The California State Teachers’ Retirement System(CalSTRS)has reached a US$105 million settlement in a securities fraud case against Time Warner, its accountants, banks and several former executives.

“CalSTRS pursued this court action to safeguard our member teachers and all stockholders for that matter,” says Jack Ehnes, the chief executive of CalSTRS. “This is yet another example of our commitment to protect investors and to establish higher levels of corporate responsibility in the nation’s financial markets.”

The suit charged that AOL artificially inflated its stock price in 2000 and 2001 prior to its merger with Time Warner, resulting in damages to CalSTRS of approximately $135 million.

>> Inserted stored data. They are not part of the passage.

1. Mg2PtAuSb2 [P-4m2, No. 115]: HSE06 hybrid DFT (remark: doubtful: it includes the strain energy of another functional's geometry) ΔH_mix relative to MgPtSb (F-43m) and MgAuSb (F-43m) -27.65 meV atom⁻¹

Simulation summary

Compound; Space group; Case; Method; Result
Ca3AlN (calcium aluminum nitride); Pm-3m, No. 221; -; DFT (PBEsol); "lowest Γ-point phonon frequency excluding acoustic modes (imaginary reported as negative) 151.0 cm^-1; total EPC strength λ 0.290; electron mean free path (EMFP) at 300 K 5.477 nm"
MgFeO2; P4/mmm; -; BLYP; magnetization M 1.00 Bohr magnetons per atom
ZnGa4P4S; R3m, No. 160; +1.5% (11-20) biaxial strain; optB88-vdW; calculated minimum direct band gap 1.435 eV
TaPtAl intermetallic; F-43m, No. 216; -; DD-r2SCANH; calculated minimum direct band gap 1.012 eV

Computed values

Task: estimate the DFT-r2SCAN result for OsNa$_3$O$_5$ (P3$_1$21).
Answer: shear modulus of elasticity 24.3 GPa, Young modulus 62.7 GPa, lateral contraction ratio ν 0.29, mass per unit volume 4.80 g cm⁻³, bulk modulus B 50.2 GPa and A$_U$ 0.06

Task: estimate the DFT-r2SCAN result for Rh4Zn2SnSi (P4/mmm).
Answer: shear modulus of elasticity 81.1 GPa, Young modulus 215 GPa, lateral contraction ratio ν 0.33, mass per unit volume 10.3 g cm⁻³, bulk modulus B 207 GPa and A$_U$ 0.57

Task: estimate the DFT-r2SCAN result for RhNi$_3$La$_2$ (R$\bar{3}$m).
Answer: shear modulus of elasticity 29.6 GPa, Young modulus 82.1 GPa, lateral contraction ratio ν 0.38, mass per unit volume 9.16 g cm⁻³, bulk modulus B 119 GPa and A$_U$ 0.29

Q: What does DFT-r2SCAN give for IrRhNi$_2$ (Cm)?
A: The shear modulus of elasticity is 115 GPa, the Young modulus is 296 GPa, the lateral contraction ratio ν is 0.29, the mass per unit volume is 13.8 g cm⁻³, the bulk modulus B is 227 GPa and the A$_U$ is 0.96.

- Si: the Si(001) surface with 1 F, 1 Ge and 1 H added, and 1 Si removed, structure a2f45d: PBEsol energy from the start -3.88 eV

* Ir(Ti) Σ11 (113)/[11̄0] symmetric tilt grain boundary, fcc Ir host with Ti at the boundary, replacing Ir at the most compressed boundary site, coverage of one solute atom per 0.86 nm²: r2SCAN meta-GGA (remark: this method missed its lab check) E_seg relative to a substitutional site in bulk Ir (negative if bound) 0.04 eV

r2SCAN+rVV10 gives NaCd₂GaTe₄ (I4̄2m) a volume of 34.1 Å³/atom. r²SCAN gives LaFeSi (P4/nmm) a volume of 20.7 Å³/atom. r²SCAN predicts that Y15ThN16 (Im-3m) has a volume of 14.8 Å³/atom. r2SCAN+rVV10 gives TaNi₂SbTe₂ (P2₁/m) a volume of 22.3 Å³/atom. HSE gives Mg₃CdS₄ (Pmn2₁) a volume of 23.4 Å³/atom. rev-vdW-DF2 gives PtBr₂F₂ (P2₁/c) a volume of 21.1 Å³/atom. r2SCAN+rVV10 gives beta-tellurium(VI) oxide a volume of 11.3 Å³/atom. When it is measured, the volume is 11.27 Å³/atom (diffraction). r2SCAN+rVV10 gives KYGeS₃ (Pnma) a volume of 25.2 Å³/atom. r2SCAN+rVV10 predicts that Sc₂HfC₂Bi₂ (R3̄m) has a volume of 19.6 Å³/atom. r²SCAN predicts that FeNi₅Si (P4/mmm) has a volume of 11.4 Å³/atom. r²SCAN gives AgPaO₃ (Pnma) a volume of 14.7 Å³/atom. r²SCAN predicts that Cs₂Mn₂ZnAlAs₄ (C222) has a volume of 26.6 Å³/atom. r2SCAN+rVV10 gives MoAs₂₃Te₂₄Se₂₄ (P1) a volume of 28.7 Å³/atom. r²SCAN predicts that FeIr4Ga3 (R3) has a volume of 14.2 Å³/atom. HSEsol predicts that PbIn₁₅Te₈S₁₆ (Cm) has a volume of 31.7 Å³/atom. r2SCAN+rVV10 predicts that LuSb₃Se₆ (P2₁/c) has a volume of 28.2 Å³/atom. r2SCAN+rVV10 predicts that Ge (P42/ncm) has a volume of 23.2 Å³/atom. In the lab, Ge (Fd-3m) shows a volume of 22.64 Å³/atom (298 K, diffraction). GGA-PBEsol gives LuHf₂Ta₄N₈ (P2/m) a volume of 11.7 Å³/atom. r²SCAN gives SrGa₂B₂O₇ (Cmcm) a volume of 11.7 Å³/atom. Experiment gives it a volume of 11.67 Å³/atom (diffraction). r²SCAN predicts that AgAl6O9 (P2/m) has a volume of 10.8 Å³/atom. HSE predicts that Ru₂ZrAl (Fm3̄m) has a volume of 15.1 Å³/atom. r²SCAN predicts that Ga3F8 (C2/m) has a volume of 14.2 Å³/atom. r²SCAN gives Ba4Pd4H (Pmm2) (no spin) a volume of 27.9 Å³/atom. r²SCAN gives (VO)2P2O7 (Pbcn) a volume of 11.4 Å³/atom. Experiment gives (VO)2P2O7 (Pca21) a volume of 11.83 Å³/atom (diffraction). r²SCAN predicts that calcium metaborate (CaB₂O₄) (P6₃) has a volume of 8.9 Å³/atom. Experiment gives CaB2O4 (Pccn) a volume of 10.35 Å³/atom (diffraction). r2SCAN+U predicts that Cs9K3Mn2W4O24 (P-3m1) has a volume of 21.4 Å³/atom. r2SCAN+rVV10 gives tetraphosphorus trisulfide (P₄S₃) (Pnma) a volume of 24.3 Å³/atom. HSEsol gives copper strontium tin selenide (SrCu₂SnSe₄) (Ama2) a volume of 24.3 Å³/atom. r²SCAN predicts that SmRu₂Si₂ (Pnma) has a volume of 16.7 Å³/atom. r2SCAN+U gives LiCuO₂ (C2/c) a volume of 9.1 Å³/atom. optB86b-vdW gives Sn2O3 (R-3) a volume of 17.1 Å³/atom. r²SCAN predicts that Ti₂WO₇ (C2/m) has a volume of 12.7 Å³/atom.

The AOL case included the settlement of claims against Citigroup Global Markets Inc., Morgan Stanley & Co., Goldman Sachs & Co., Merrill Lynch & Co., Credit Suisse First Boston and former AOL senior executives. The settlement did not resolve the pension fund’s claims against AOL’s accountants, Ernst & Young LLP.

Last week, CalSTRS reached a $45 million settlement with Qwest Communications, its accountants and banks, and a $1.5 million settlement with former Qwest CEO Joseph Nacchio.

The pension fund accused the telecommunications firm of misrepresenting its financial health by artificially inflating its stock price in 2001, leading to financial restatement and shareholder losses in excess of $1.6 billion.